As you know, the Department of Defense does not favor having the U.S. propose a seabeds treaty at this time. If you should nevertheless decide to move ahead on this matter I suggest the adoption of the following language for initial use in the operative articles in order best to protect our security interests:


Each State Party to this Treaty undertakes not to emplant or emplace fixed nuclear weapons or other weapons of mass destruction or associated fixed launching platforms on, within or beneath the seabed and ocean floor beyond a narrow band, as defined in Article II of this Treaty, adjacent to the coast of any State.
Each State Party to the Treaty undertakes to refrain from causing, encouraging, facilitating or in any way participating in the activities prohibited by this Article.


For purposes of this Treaty, the outer limit of the narrow be referred to in Article I shall be measured from baselines drawn in the manner specified in paragraph 2, hereof. The width of the narrow band shall be three (3) miles.
Leave Blank. (To be determined by negotiation.)


(There should be no inspection provision.)

The above suggested position reflects the DOD view that the U.S. government’s initial approach on this issue should be restrained and conservative. We recognize that some of these initial positions may have to be broadened during the course of negotiations, but we will be able to make these decisions case-by-case when necessary, based on assurances and interpretations that may evolve.

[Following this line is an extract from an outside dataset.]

Q: What does HSE12 give for MoNbRhTa in #216?
A: The mean density of states in a window of roughly ±0.4 eV centred on E_F is 0.669 states/eV per atom.

Task: estimate the r2SCAN+rVV10 result for Al_V in kagome-staircase nickel orthovanadate (on 1 of 4 sublattice sites).
Answer: substitution energy 2.0 eV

General Wheeler has seen and concurs in this proposal.

Melvin R. Laird
  1. Source: National Archives, Nixon Presidential Materials, NSC Files, Box 382, Subject Files, Seabeds Vol. II. Secret.
  2. Laird indicated that the Defense Department did not favor a seabeds treaty; however, it suggested language for a treaty should the President decide to move ahead on it. The memorandum cautioned the President to take a “restrained and conservative” approach.